At Lexis, we set out to help clients change the conversations that people have about them. We examine the overall drivers of a company’s reputation or sentiment towards their products and then work with the client to set a strategy and plan to affect them positively.
In the case of corporate reputation, the typical drivers are: the quality of products and services; perception of innovation; workplace and culture; governance; corporate citizenship (including sustainability); quality of the leadership; and financial performance.
From this list of drivers it is possible to see the crucial role that PR needs to play in shaping a company’s success and the way it operates, much more broadly than just delivering media relations. Indeed, research from Reputation Dividend suggests that reputation contributed £790bn of shareholder value in the UK at the start of 2016. That equates to around 36% of the market capitalisation of the entire FTSE 350.
I went to an excellent presentation recently by the planning director of a brilliant ad agency to a group of people from PR agencies and in-house communications teams. Although he lambasted us for our relative lack of rigour in the use of data and planning (we have changed this at Lexis and it appears to be changing across the rest of the industry too), he did set out clearly that ad agencies are “running scared” of PR because of our ability to understand and shape the overall context within which companies operate and the way that their actions will be perceived.
The number of times is definitely going up that we, as PR advisers, need to step into client organisations to stop a heinous case of foot-shooting. The type of situation I’m talking about is preventing the posting of potentially incendiary social media updates, helping avoid negative public scrutiny around product sourcing strategy, or counselling against the use of a particular celebrity as a brand ambassador because of a soon-to-be-published scandal. Our ability to understand how company or brand actions will play out in the real world undoubtedly saves companies from severe damage to their reputations.
“PR generates concepts, content, conversations and coverage that take advantage of factors that are diminishing the power of advertising”
Our ability to shape context through many different channels is also why Lexis is developing new capabilities in the agency. Bolstering our strategy, digital, content and live events skills is important, so that we can advise clients even more broadly and strategically and communicate in the most relevant way to any audience.
Creatively too, there is a real skill that only we truly possess in PR, which is to form ideas that journalists, influencers and interested individuals want to write about and share. We are trained simultaneously in the skills of the journalist, the skills of the marketer and nowadays also in the skills of the (online) conversationalist. Somehow people from other marketing disciplines find it quite difficult to grasp the knack of doing this. In the age of sharing, this is yet another reason why PR needs to take the lead. At Lexis, we start with delivering the ‘earned’ story, which we then support and leverage through paid media. Thankfully, the days when we ‘PR the ad’ are nearly gone.

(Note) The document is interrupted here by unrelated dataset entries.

Calculated properties

Within LDA, Cs1 F3 O3 Rb2 W1 (R3) is found to have an energy of mixing from Rb3WO3F3 and Cs3WO3F3 in the R3 structure of -9.635 meV/atom.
Simulation summary

Task: estimate the PBEsol result for Pb3H4Br2 (space group P-3m1, trigonal) (remark: doubtful: two programs disagree under PBEsol).
Answer: Poisson's ratio from the Hill-averaged bulk and shear moduli 0.267

Q: What does SevenNet-0 (machine-learned potential) give for ordered GaP0.25As0.25Sb0.5 (space group Amm2, orthorhombic)?
A: The bulk modulus is 48 GPa.

Q: What does HSE06+D3 give for Ne (space group Fm-3m, cubic) (at 4 GPa) (remark: doubtful: two programs disagree under rVV10)?
A: The cell volume per atom is 13.5 Å³/atom.

Q: What does HSE06 give for InZn2Sb2 (space group I4/mmm, tetragonal)?
A: The ΔEf is 0.01 eV per atom.

Q: What does rev-vdW-DF2 give for Sn4PtS10 (space group P-3m1, trigonal)?
A: The calculated band gap is 0.60 eV.

Task: estimate the r²SCAN result for Sb2GaPAs2 (space group Imm2) (remark: doubtful: it relaxed to a cell whose proportions differ from the given one's by over 8%).
Answer: lowest ω_opt(Γ) (< 0 if imaginary) 55.92 cm^-1

Q: What does WC give for Au7V (space group I4/mmm, tetragonal)?
A: The density of states N(E) averaged over approximately EF ± 0.2 eV is 0.595 states/eV per atom, the spin polarization around the Fermi energy is 53.40 % and the maximum site-projected spin moment is 2.410 Bohr magnetons.

Q: What does PBEsol give for MgLaPd4In2 (space group R-3m)?
A: The cell volume per atom is 19.0 Å³/atom.

Q: What does PBEsol give for MoHf4 (space group R-3m, rhombohedral)?
A: The cell volume per atom is 20.0 Å³/atom.

Task: estimate the r²SCAN result for Pd3Na2O4 (space group Immm, orthorhombic).
Answer: ΔEf -1.04 eV per atom

Q: What does r²SCAN give for PtNiNb2 (space group P2/m, monoclinic) (+1.5% biaxial strain in the (001) plane, other dimensions held)?
A: The density of states N(E) averaged over approximately EF ± 0.2 eV is 0.973 states/eV per atom, the E(ε) − E(0) is 10.01 meV atom⁻¹ and the mean in-plane stress (negative in compression) is 7.100 GPa.

Q: What does WC give for L12 Rh3Ta?
A: The cell volume per atom is 14.4 Å³/atom.
When Rh3Ta (Pm-3m) is measured, the volume is 14.38 Å³/atom (diffraction).

Q: What does r²SCAN give for tetragonal InAgS2 (-0.5% uniaxial strain along [110])?
A: The harmonic mean of the directional hole effective masses is 0.357 m0, the E(ε) − E(0) is 0.111 meV atom⁻¹ and the σ_uniaxial (tensile > 0) is -0.225 GPa.

Q: What does rev-vdW-DF2 give for C8H10 (space group P2_1/c, monoclinic) (at 4 GPa)?
A: The calculated band gap is 3.89 eV.

Q: What does HSE06 give for Mn2CoGe (space group P4/mmm) (+3% biaxial strain in the (001) plane, other dimensions held) (remark: doubtful: it relaxed to a cell whose proportions differ from the given one's by over 8%)?
A: The magnetization M is 2.61 μB/atom.
In the lab, unstrained Mn2CoGe (F-43m) shows a saturation moment per atom of 0.7475 μB (polycrystal, 5 K, SQUID).

Q: What does MACE-MPA-0 (machine-learned potential) give for AlZnAgPd (space group P4/nmm, tetragonal)?
A: The cell volume per atom is 15.3 Å³/atom.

To be clear, I’m not saying that the roles of individual PR and marketing heads and departments should simply be changed over night, as that just wouldn’t work. The PR people would need to ensure they have all the right skills to be able to oversee and manage marketing campaigns, and vice versa. But over time, the roles and expectations of the roles should change. Within 10 years, it is very likely that what we call marketing will be a sub-set of what we call PR and not the other way round. And we will all need to decide how we label what it is we do.